The state Supreme Court today ruled regarding the Corzine-era methodology for affordable housing obligations.
The ruling concerns the so-called “third-round’’ rules of the Council on Affordable Housing. The high court said that “the Third Round Rules are at odds with the FHA,” the Fair Housing Act.
The high court said that the state’s “growth share’’ methodology is essentially invalid. Under that approach, towns provide affordable housing as new development occurs.
The court said that “The growth share methodology is so intertwined with the new regulatory scheme that it cannot be severed. The court’s conclusion requires a new adoption of regulations to govern the third round municipal obligations consistent with the strictures of the FHA.

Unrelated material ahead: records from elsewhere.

r2SCAN gives double perovskite Ba₂DySbO₆ a highest LO frequency of the IR-active modes of 713 cm-1.

r2SCAN with spin–orbit coupling gives holes in Cu3VTe3S in R3m (remark: The undoped crystal's own electrons and holes change the coefficient by 10 μV/K or more up to 10¹⁸ per cm³ at 600 K and up to 10¹⁹ at 900 K, and the second set's often at heavier doping and lower temperature too. Those values hang on the gap, and on giving electrons and holes the same relaxation time. r2SCAN usually makes a gap too narrow. HSE06 gives these bands a gap of 0.99 eV) a 600 K Seebeck coefficient when doped to 1e+18 carriers per cubic centimeter of 407 uV/K, a 600 K Seebeck coefficient when doped to 1e+19 carriers per cubic centimeter of 292 uV/K, a 600 K Seebeck coefficient when doped to 1e+20 carriers per cubic centimeter of 137 uV/K and a 600 K Seebeck coefficient when doped to 1e+21 carriers per cubic centimeter of 86 uV/K.

r2SCAN+U predicts that CrSnAsO₆ in P4₂nm has a formation energy per atom of -1.85 eV atom⁻¹.

r2SCAN predicts that BaCaGe in Pnma (at 300 kelvin) has a lattice thermal conductivity along the a axis within a single 100 nm grain of 0.82 W/m-K, a lattice thermal conductivity along the b axis within a single 100 nm grain of 1.1 W/m-K and a lattice thermal conductivity along the c axis within a single 100 nm grain of 0.96 W/m-K.

r2SCAN gives Zr3O3N2 in Cm a highest electromechanical coupling k² in the thickness-shear mode of 0.3 %, a maximum clamped-film piezoelectric constant e31,f of 0.29 C m⁻² and a maximum harvesting FOM (e31,f)²/(ε_0ε_r) of 0.7 GPa.

HSE06 with spin–orbit coupling gives electron carriers in MgHgO₂ in R3̄m a 600 K Seebeck coefficient when doped to 1e+18 carriers per cubic centimeter of -647 uV/K, a 600 K Seebeck coefficient when doped to 1e+19 carriers per cubic centimeter of -449 uV/K, a 600 K Seebeck coefficient when doped to 1e+20 carriers per cubic centimeter of -254 uV/K and a 600 K Seebeck coefficient when doped to 1e+21 carriers per cubic centimeter of -85 uV/K.

r2SCAN predicts that 27R-silicon carbide in R3m has a dominant Raman mode frequency of 787 cm-1, an area percentage of the strongest Raman peak of 35, an absolute Raman scattering efficiency of the strongest line of 54 ×10⁻⁹ per cm per sr, a total Raman efficiency S_tot of 160 ×10⁻⁹ per cm per sr and a mean ε∞ of 6.62. Experimentally, SiC (phase not stated) has an electronic permittivity of 6.7 (approximate).

HSE06 with spin–orbit coupling predicts that hole-type charge carriers in indium(III) telluride in Cc has a 300 K Seebeck coefficient when doped to 1e+18 carriers per cubic centimeter of 387 uV/K, a 300 K Seebeck coefficient when doped to 1e+19 carriers per cubic centimeter of 204 uV/K, a 300 K Seebeck coefficient when doped to 1e+20 carriers per cubic centimeter of 82 uV/K and a 300 K Seebeck coefficient when doped to 1e+21 carriers per cubic centimeter of 35 uV/K.

r2SCAN gives BeGeN2 in I-42d (remark: signs depend on the cell's orientation) a d14 coefficient of -0.5 pC/N and a d36 coefficient of 0.1 pC/N.

r2SCAN with spin–orbit coupling gives electrons in CoSbP in P21/c (remark: The undoped crystal's own electrons and holes change the coefficient by 10 μV/K or more up to 10¹⁸ per cm³ at 300 K, up to 10²⁰ at 600 K and up to 10²⁰ at 900 K, and the second set's often at heavier doping and lower temperature too. Those values, of which some even have their sign reversed, hang on the gap, and on giving electrons and holes the same relaxation time. r2SCAN usually makes a gap too narrow. HSE06 gives these bands a gap of 0.28 eV) a 600 K Seebeck coefficient when doped to 1e+18 carriers per cubic centimeter of 87 uV/K, a 600 K Seebeck coefficient when doped to 1e+19 carriers per cubic centimeter of -15 uV/K, a 600 K Seebeck coefficient when doped to 1e+20 carriers per cubic centimeter of -278 uV/K and a 600 K Seebeck coefficient when doped to 1e+21 carriers per cubic centimeter of -155 uV/K.

r2SCAN+rVV10 predicts that γ-InSe in R3m (remark: without LO-TO splitting) has a highest phonon wavenumber at q = 0 (without LO–TO splitting) of 228 cm-1. Experiment gives it a highest zone-centre phonon of 225 cm⁻¹ (γ (3R), single crystal, A1 nonpolar mode, Raman scattering).

HSE06 with spin–orbit coupling gives hole-type charge carriers in BaBi₂O₅ in Cmcm a peak relaxation-time-normalized power factor at room temperature of 11 ×10¹⁰ W/(m K² s), a peak relaxation-time-normalized power factor at 600 K of 27 ×10¹⁰ W/(m K² s) and a peak relaxation-time-normalized power factor at 900 K of 40 ×10¹⁰ W/(m K² s).

r2SCAN with spin–orbit coupling gives Mg₃Nb₆O₁₁ in P3̄m1 (remark: The undoped crystal's own electrons and holes change the coefficient by 10 μV/K or more up to 10¹⁹ per cm³ at 600 K and up to 10²⁰ at 900 K, and the second set's often at heavier doping and lower temperature too. Those values, of which some even have their sign reversed, hang on the gap, and on giving electrons and holes the same relaxation time. r2SCAN usually makes a gap too narrow. HSE06 gives these bands a gap of 1.20 eV) an electrical conductivity per relaxation time σ/τ of the undoped material at room temperature of 0.00035 ×10¹⁸ per Ω m s, an electrical conductivity per relaxation time σ/τ of the undoped material at 600 K of 0.098 ×10¹⁸ per Ω m s and an electrical conductivity per relaxation time σ/τ of the undoped material at 900 K of 0.77 ×10¹⁸ per Ω m s.

r2SCAN predicts that Ti2PbC in P63/mmc has a percent expansion of the a axis for 1% volume expansion of 0.30 and a linear strain along c (%) per 1% increase in volume of 0.40.

r2SCAN+rVV10 and r2SCAN gives CdZnSe₂ in Pmn2₁ a wavenumber ν̃ of the most intense IR line of 178 cm-1, an intensity of the strongest infrared line of 152 km/mol, a sum of IR intensities of 652 km/mol and a highest LO frequency of the IR-active modes of 237 cm-1.

r2SCAN with spin–orbit coupling predicts that electron carriers in GaAl₂Te₃ in C2/m has a maximum PF/τ at room temperature with a Seebeck coefficient of at least 100 μV/K in magnitude of 17 ×10¹⁰ W/(m K² s).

“New rules cannot wait further while time is lost during deliberations on a new affordable housing approach. A remedy must be put in place to eliminate the limbo in which municipalities, New Jersey citizens, developers, and affordable housing interest groups have lived for too long.
“Accordingly, the Court endorses the Appellate Division’s five-month deadline for reimposing third-round obligations based on the previous rounds’ method of allocating fair share obligations among municipalities.
“The Court notes the remedy is the remedial formula adopted by COAH, consistent with the FHA, and one even COAH agrees can be implemented quickly.”
The ruling was written by Justice Jaynee Lavecchia, joined by Justices Barry Albin and Ariel Rodriguez. A dissenting opinion was filed by Justices Helen Hoens and Anne Patterson. Two other justices did not take part in the case.
The decision affirms and modifies the lower court ruling.
When the third-round rules were adopted in 2008, the goal was 115,000 affordable housing units by 2018.
The N.J. League of Municipalities and others sued, arguing that the data relied upon was outdated and unfairly included undevelopable property when calculating a town’s affordable housing obligations.
The affordable housing battles date to 1975 when the state’s Supreme Court issued its Mount Laurel decision that declared local land use laws that bar affordable housing for the poor are unconstitutional.
The court further ordered at that time that municipalities must take affirmative action to provide their fair share of affordable housing for low- and moderate-income residents.